Impressions: Speed Dating for Ghosts

So between my love for dating sims and visual novels as well as my love for odd games, something titled “Speeding Dating for Ghosts” seemed like my jam. I expected something relatively light-hearted and probably leaning towards amusing. However, upon playing this game, I was rather surprised. It is a rather compelling little indie game with great character development and backstory for the ghosts. The stories also range in the type of emotional impact they go for.

So the gameplay is pretty simple. It is a visual novel, so you click through and give answers to various things put forth. You start with basic instructions on how it works. You pick a room, Palms, Lyre, or Room of Black. Once in there, you meet three different ghosts in turn and have a first “speed date” with them. After that, you get a second round. Then you get to pick a ghost to go on a date with, that is, if the ghost you pick wants to date you. Once you’ve played a room, you can go back through and pick a different date and experience it again. – There are also a few bonus things to do after you get through the main dates –

The ghosts range in personality and are honestly surprising in their complexity from what I expected to be a mostly funny game. It is not to say there aren’t funny moments, there are, I was just pleasantly surprised by how much more the game had to offer.

For instance, my first ghost was Riley, a clear jock based on the art design. However, as I talked to Riley, I realized while he was a jock, he was driven to be a better player for a true passion for the sport. Not only that, but he wishes in death to not be seen as only who he was in life.

On the other end, I met Spooky Peter, who died during the 1600s and takes great joy in scaring and tormenting people and wants to teach your character the art of doing so. Or so it seems…
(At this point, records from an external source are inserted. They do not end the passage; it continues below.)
Simulation summary

formula	space group	system	theory	remark	result	experiment
orthorhombic ordered CsLi2P0.5Sb0.5	Pmm2	-	r2SCAN+D4	-	formation energy per atom -0.66 eV atom⁻¹	-
CrFe2Pd2	I4/mmm	at 4.5 GPa	DFT (r2SCAN)	doubtful	lowest zone-centre optic mode frequency (negative when imaginary) 99.59 1/cm	-
SiSSe	C2/m	at 2 GPa	HSE06+D3	-	lattice parameter a 11.02 angstrom; cell parameter along the b axis 5.619 angstrom; lattice constant c 5.358 angstrom; theoretical density 3.182 g cm⁻³; ⟨d_NN⟩ 2.168 angstrom; minimum first-shell coordination distance d_min of Si 2.121 angstrom	SiSSe (phase not stated) at ambient pressure: density 2.67 g/cm³ (orthorhombic, shock-synthesised, X-ray density)
trigonal Ta4Zr2C3 (tantalum zirconium carbide)	P3m1	-	DFT (LDA)	-	formation energy per atom -0.61 eV atom⁻¹	-
PdAuCu	I4mm	-	DFT (PBEsol)	-	electronic density of states near the Fermi level (within about 0.2 eV) 0.368 states/eV per atom; average band velocity magnitude at E_F 7.525 10⁵ m/s; G_H 43.75 GPa; Hill-averaged Young's modulus 121.6 GPa; c11 226.1 GPa; c12 148.9 GPa	-
monoclinic InAl2S3 (indium aluminum sulfide)	C2/m	-	HSE06+D3(BJ)	-	computed direct band gap 2.579 eV; reciprocal of the direction-averaged inverse hole effective mass 1.196 mₑ; G_H 17.47 GPa; Hill-averaged Young's modulus 44.52 GPa; Hill-averaged Poisson ratio 0.274	-
orthorhombic CaO2 (calcium peroxide)	Cmcm	(001)-plane biaxial strain: -1.5%	DFT (PBEsol)	-	strain energy 3.879 meV atom⁻¹; average in-plane stress (σ_xx + σ_yy)/2 (tensile > 0) -2.689 GPa	-
trigonal Zr6C2B	P-31m	-	DFT (r2SCAN)	-	intrinsic resistivity at 300 K 35.7 μΩ·cm	-
monoclinic BaAgAuF6 (barium silver gold fluoride)	C2	-	DFT (LDA)	-	cell volume per atom 15.8 Å³/atom	-
tetragonal TiSiC2	P-4m2	pressure: 15 GPa	DFT (LDA)	-	computed VBM–CBM gap 0.27 eV	-
InAl4BP6	P3m1	-	SevenNet-0 (machine-learned potential)	-	incompressibility 80 GPa	-
tetragonal YCuMnGe2 (yttrium copper manganese germanide)	I-4m2	+1.5% strain applied along the [110] axis	DFT (PBEsol)	-	electronic density of states near the Fermi level (within about 0.2 eV) 0.522 states/eV per atom; spin polarization ratio near the Fermi energy -26.64 %; largest single-site spin moment (m_max) 2.907 μ_B; strain energy 1.407 meV atom⁻¹; applied uniaxial stress (σ > 0 for tension) 1.822 GPa	-
CsRb2YI6	R3	-	DFT (PBEsol)	doubtful	reciprocal of the direction-averaged inverse hole effective mass 4.848 mₑ	-
BaSr3S4	Cmmm	-	PET-OMat-S+D3(BJ) (machine-learned potential)	-	incompressibility 49 GPa	-
tetragonal Zr4RuCu intermetallic	P4/mmm	-	revTPSS	-	formation energy per atom -0.25 eV atom⁻¹	-
monoclinic TlCl2Br	Cm	pressure: 3 GPa	rVV10	-	cell volume per atom 26.3 Å³/atom	-
tetragonal Hf2Ni2GaSb (hafnium nickel gallium antimonide)	I-42d	-	DFT (PBEsol)	-	reciprocal of the direction-averaged inverse hole effective mass 0.594 mₑ; G_H 83.99 GPa; Hill-averaged Young's modulus 211.1 GPa; c11 262.0 GPa; c12 86.95 GPa; c13 85.61 GPa	-
rhombohedral BaLa2SnO6 (barium lanthanum tin oxide)	R3	+3% axial strain along [0001] at fixed cross-section	DFT (r2SCAN)	-	computed VBM–CBM gap 3.69 eV	-
rhombohedral Cs2SrS2O8	R-3m	-	MACE-MPA-0 (machine-learned potential)	-	c11 37.99 GPa; c12 44.52 GPa; c13 17.30 GPa; c33 40.69 GPa; c44 12.71 GPa	-
ScYO4	Cm	-	PET-OMat-S+D3(BJ) (machine-learned potential)	-	lowest zone-centre optic mode frequency (negative when imaginary) 163.8 1/cm; lattice thermal conductivity at 300 K, averaged over x, y and z 11.69 W/m-K; mean phonon thermal conductivity κ_ph at 300 K, excluding phonon-isotope scattering 11.70 W/m-K	-
monoclinic C3IN	P21/m	-	rVV10	without LO-TO splitting	highest Γ-point phonon frequency 2232 1/cm	-
cubic double perovskite strontium aluminum niobate	-	-	TM	-	formation energy per atom -3.16 eV atom⁻¹	-
tetragonal AgCuIn2Te4 (silver copper indium telluride)	I-4	-	DFT (r2SCAN)	-	cell volume per atom 32.1 Å³/atom	-
half-Heusler MgPtSb	-	-	r2SCAN-L	-	formation energy per atom -0.70 eV atom⁻¹	-
HfZr2N	C2	-1% uniaxial strain along [100]	DFT (PBEsol)	without LO-TO splitting	highest Γ-point phonon frequency 527 1/cm	-
tetragonal Ag2SI4	I4/m	-	DFT (r2SCAN)	-	theoretical density 5.149 g cm⁻³; ⟨d_NN⟩ 2.774 angstrom; lattice parameter a 7.858 angstrom; lattice constant c 7.892 angstrom; mean S-site bond distance (CN = 4) 2.736 angstrom	-
orthorhombic TlInZnSiTe4	I222	+1.5% strain applied along the [100] axis	DFT (PBEsol)	-	cell volume per atom 28.7 Å³/atom	-
trigonal ordered Sn0.25Si0.25Ge0.5	P3m1	pressure: 4.5 GPa	DFT (r2SCAN)	-	relative volume change -5.840 %	-
3R-molybdenum diselenide	R3m	-1% strain applied along the [11-20] axis	rVV10	without LO-TO splitting	highest Γ-point phonon frequency 329 1/cm	MoSe2 (bilayer, P63/mmc): highest zone-centre phonon 354 cm⁻¹ (few layers, 2 layers, 4 K, near-resonant Raman)
trigonal MgYCu2Ga2 intermetallic	P-3m1	at the lattice parameters of MgYIr2Ga2	DFT (r2SCAN)	-	electronic density of states near the Fermi level (within about 0.2 eV) 0.476 states/eV per atom; directionally averaged bare plasma frequency 5.611 eV; ħω_p,ab 5.653 eV; intraband plasma frequency ω_p (E ∥ c) 5.526 eV; directionally averaged resistivity–mean free path product 10.77 10⁻¹⁶ Ω m²; resistivity–mean free path product in the basal plane 11.03 10⁻¹⁶ Ω m²	-
tetragonal TiZn2Sb (titanium zinc antimonide)	I-4m2	-	DFT (r2SCAN)	-	basal-plane ρ_e-ph at 300 K 24.70 μΩ·cm; phonon resistivity ρ_ph parallel to c at T = 300 K 36.44 μΩ·cm; electron-phonon coupling constant λ 0.338; electronic mean free path at T = 300 K 6.268 nm	-
Pb2Ag2SeTeF2	P4mm	-	AM05	-	cell volume per atom 20.9 Å³/atom	-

These different backstories and developed characters go throughout. From shy Steph, who doesn’t even know she is a ghost at first – and boy did I hate the game making me break that to her. – To Hattie, who died in an overworked nursing home and wishes to make it a little better in her afterlife. Each of the ghosts have their own unique personality and backstory. It is not a chore at all to go through the game to meet and experience them all because they are all so well written.
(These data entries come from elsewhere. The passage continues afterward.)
Calculated properties

compound  space group  functional  result
C8H14O12Sr2  P21/c  r²SCAN + spin-orbit coupling  SOC-induced valence-band spin splitting 0.00 meV; valence-band linear Rashba/Dresselhaus spin-splitting coefficient 0.00 eV Å; spin-splitting energy ΔE (CB) 0.00 meV; CB spin-splitting coefficient α 0.00 eV Å
C₆H₈N₆  C2/c, No. 15  r²SCAN + spin-orbit coupling  SOC-induced valence-band spin splitting 0.00 meV; valence-band linear Rashba/Dresselhaus spin-splitting coefficient 0.00 eV Å; spin-splitting energy ΔE (CB) 0.00 meV; CB spin-splitting coefficient α 0.00 eV Å
Mg₃UN₄  I4/mmm, No. 139  r²SCAN + spin-orbit coupling  SOC-induced valence-band spin splitting 0.00 meV; valence-band linear Rashba/Dresselhaus spin-splitting coefficient 0.00 eV Å; spin-splitting energy ΔE (CB) 0.00 meV; CB spin-splitting coefficient α 0.00 eV Å
Rb₄ZnH₆  Cm, No. 8  r²SCAN + spin-orbit coupling  SOC-induced valence-band spin splitting 5 meV; spin-splitting energy ΔE (CB) 6 meV
CdAu₂O₄  I4₁/a, No. 88  r²SCAN + spin-orbit coupling  SOC-induced valence-band spin splitting 0.00 meV; valence-band linear Rashba/Dresselhaus spin-splitting coefficient 0.00 eV Å; spin-splitting energy ΔE (CB) 0.00 meV; CB spin-splitting coefficient α 0.00 eV Å
Fr₂CuH₃  C2/c, No. 15  r²SCAN + spin-orbit coupling  SOC-induced valence-band spin splitting 0.00 meV; valence-band linear Rashba/Dresselhaus spin-splitting coefficient 0.00 eV Å; spin-splitting energy ΔE (CB) 0.00 meV; CB spin-splitting coefficient α 0.00 eV Å
Na₂ZrGeTe₄  P2/m, No. 10  r²SCAN + spin-orbit coupling  SOC-induced valence-band spin splitting 0.00 meV; valence-band linear Rashba/Dresselhaus spin-splitting coefficient 0.00 eV Å; spin-splitting energy ΔE (CB) 0.00 meV; CB spin-splitting coefficient α 0.00 eV Å
Cs₃Pb₂Cl₄F₃  Imm2, No. 44  r²SCAN + spin-orbit coupling  SOC-induced valence-band spin splitting 15 meV; valence-band linear Rashba/Dresselhaus spin-splitting coefficient 0.27 eV Å; spin-splitting energy ΔE (CB) 220 meV; CB spin-splitting coefficient α 1.2 eV Å
SrZn2P2  P-3m1  r²SCAN + spin-orbit coupling  SOC-induced valence-band spin splitting 0.00 meV; valence-band linear Rashba/Dresselhaus spin-splitting coefficient 0.00 eV Å; spin-splitting energy ΔE (CB) 0.00 meV; CB spin-splitting coefficient α 0.00 eV Å
C₂₀H₁₇GeN  P-1, No. 2  r²SCAN + spin-orbit coupling  SOC-induced valence-band spin splitting 0.00 meV; valence-band linear Rashba/Dresselhaus spin-splitting coefficient 0.00 eV Å; spin-splitting energy ΔE (CB) 0.00 meV; CB spin-splitting coefficient α 0.00 eV Å
Li2InSbBr6  R-3  r²SCAN + spin-orbit coupling  SOC-induced valence-band spin splitting 0.00 meV; valence-band linear Rashba/Dresselhaus spin-splitting coefficient 0.00 eV Å; spin-splitting energy ΔE (CB) 0.00 meV; CB spin-splitting coefficient α 0.00 eV Å
C₁₅H₁₈Cl₂O₃  P-1, No. 2  r²SCAN + spin-orbit coupling  SOC-induced valence-band spin splitting 0.00 meV; valence-band linear Rashba/Dresselhaus spin-splitting coefficient 0.00 eV Å; spin-splitting energy ΔE (CB) 0.00 meV; CB spin-splitting coefficient α 0.00 eV Å
K₂CdHfSe₄  P2/m, No. 10  r²SCAN + spin-orbit coupling  SOC-induced valence-band spin splitting 0.00 meV; valence-band linear Rashba/Dresselhaus spin-splitting coefficient 0.00 eV Å; spin-splitting energy ΔE (CB) 0.00 meV; CB spin-splitting coefficient α 0.00 eV Å
K₄P₂S₆  P2₁/c, No. 14  r²SCAN + spin-orbit coupling  SOC-induced valence-band spin splitting 0.00 meV; valence-band linear Rashba/Dresselhaus spin-splitting coefficient 0.00 eV Å; spin-splitting energy ΔE (CB) 0.00 meV; CB spin-splitting coefficient α 0.00 eV Å
TiO(SeO4)  Pnma  r²SCAN + spin-orbit coupling  SOC-induced valence-band spin splitting 0.00 meV; valence-band linear Rashba/Dresselhaus spin-splitting coefficient 0.00 eV Å; spin-splitting energy ΔE (CB) 0.00 meV; CB spin-splitting coefficient α 0.00 eV Å
TlPO₄·H₂O  P-1, No. 2  r²SCAN + spin-orbit coupling  SOC-induced valence-band spin splitting 0.00 meV; valence-band linear Rashba/Dresselhaus spin-splitting coefficient 0.00 eV Å; spin-splitting energy ΔE (CB) 0.00 meV; CB spin-splitting coefficient α 0.00 eV Å
Na₂PdF₆  P321, No. 150  r²SCAN + spin-orbit coupling  SOC-induced valence-band spin splitting 4 meV; spin-splitting energy ΔE (CB) 0.00 meV
BaSrGe  P4/nmm, No. 129  r²SCAN + spin-orbit coupling  SOC-induced valence-band spin splitting 0.00 meV; valence-band linear Rashba/Dresselhaus spin-splitting coefficient 0.00 eV Å; spin-splitting energy ΔE (CB) 0.00 meV; CB spin-splitting coefficient α 0.00 eV Å
C₈H₈CuF₆N₄Sb  P-1, No. 2  r²SCAN + spin-orbit coupling  SOC-induced valence-band spin splitting 0.00 meV; valence-band linear Rashba/Dresselhaus spin-splitting coefficient 0.00 eV Å; spin-splitting energy ΔE (CB) 0.00 meV; CB spin-splitting coefficient α 0.00 eV Å
Cs3GeSe3  C2/c  r²SCAN + spin-orbit coupling  SOC-induced valence-band spin splitting 0.00 meV; valence-band linear Rashba/Dresselhaus spin-splitting coefficient 0.00 eV Å; spin-splitting energy ΔE (CB) 0.00 meV; CB spin-splitting coefficient α 0.00 eV Å
RaSr₅O₆  C2/m, No. 12  r²SCAN + spin-orbit coupling  SOC-induced valence-band spin splitting 0.00 meV; valence-band linear Rashba/Dresselhaus spin-splitting coefficient 0.00 eV Å; spin-splitting energy ΔE (CB) 0.00 meV; CB spin-splitting coefficient α 0.00 eV Å
C₁₅H₁₂AuNO₂  P-1, No. 2  r²SCAN + spin-orbit coupling  SOC-induced valence-band spin splitting 0.00 meV; valence-band linear Rashba/Dresselhaus spin-splitting coefficient 0.00 eV Å; spin-splitting energy ΔE (CB) 0.00 meV; CB spin-splitting coefficient α 0.00 eV Å
Tl₆MoO₁₂  R-3, No. 148  r²SCAN + spin-orbit coupling  SOC-induced valence-band spin splitting 0.00 meV; valence-band linear Rashba/Dresselhaus spin-splitting coefficient 0.00 eV Å; spin-splitting energy ΔE (CB) 0.00 meV; CB spin-splitting coefficient α 0.00 eV Å
RbTlS₅  Cm, No. 8  r²SCAN + spin-orbit coupling  SOC-induced valence-band spin splitting 41 meV; spin-splitting energy ΔE (CB) 130 meV; CB spin-splitting coefficient α 0.41 eV Å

What I also found interesting was my various reactions to the ghosts and how they shifted… or didn’t. I thought Riley would be boring and a jock; he wasn’t boring, but the jock theme stuck. I thought Peter would be interesting, he then scared me, then… Gary jump scared me, but then his story is sad and hard. All of them hit me emotionally in some way. There is also more than a little existential dread, confrontation, meditation, and thought as you work through this game.

You are also given a decent amount of freedom and control in how you respond to the characters, and they do respond to these options. Peter was less than impressed by my being less than impressed by him, case in point.

This game is delightfully odd and genuinely compelling. I found myself almost instantly finding more in it than I expected and truly enjoying the chance to know all the ghosts, even if some of them I, frankly, did not like their personality type. They are still interesting to get to know.

The art style is a little odd, but it quickly shows itself as fitting for the experience, and after a while, what I thought might start to be grating really fit. The music is great, and even though it faded in the background, it keeps you just in tune enough that it starts to impact your connection to things. It also has a few dramatic moments that will stick. Also, the ghosts have different sounds for “speaking” as you click through, and they are well done and match what they present as. Not every sound the ghost makes do this, but they are well-timed, placed, and used.

I honestly have little to say in the negative for this game. I supposed if you aren’t the type that likes visual novels, you will find this less of a “game,” but I feel like that is an old complaint that has gone by the wayside over the years. I suppose given the limited amount of time you spend with each of the characters, they really fill one or two archetypes and don’t develop much further, but honestly, given the length of the game, I find they are actually perfectly well fleshed out. It manages to take a short pocket of time, roughly 20 minutes or so, and develops a character in it, and does so much more than you might expect.

I would probably say my only hitch is this really isn’t a dating sim. I mean, it is, in the sense that you are going on dates. However, if you are looking for well-written romance, you aren’t going to find it here. The dates are more “get to know more of a character” rather than “experience a true romance.” This is not a knock, by the way, just a realistic statement, so people aren’t disappointed because of their expectations.

So bottom line? If you like visual novels and character-driven games, I recommend this. If you are flirting with the idea of a visual novel but aren’t sure where to start, I think this is a great one. One pass at the game will only take about 20 minutes, so it’s easy enough to pick up and go on a date then come back later. If you are looking for a pure dating sim, you might be a bit disappointed. Honestly, though, I loved this game, and other than for people who hate visual novels or don’t have much love for the odd, I would probably recommend it to everybody. It was a charming, unusual, interesting, fun, well-written experience.

*Note: This will be an odd one. If you are made uncomfortable by casual references to hell, even one that is described differently than what we are used to, there are parts of this game you might not enjoy. It made me a little ehhhh because that is not one of my favorite subject matters, but it’s not anything overly bothersome, I believe. I just felt I might want to slip this note in for those that can be sensitive to it like me.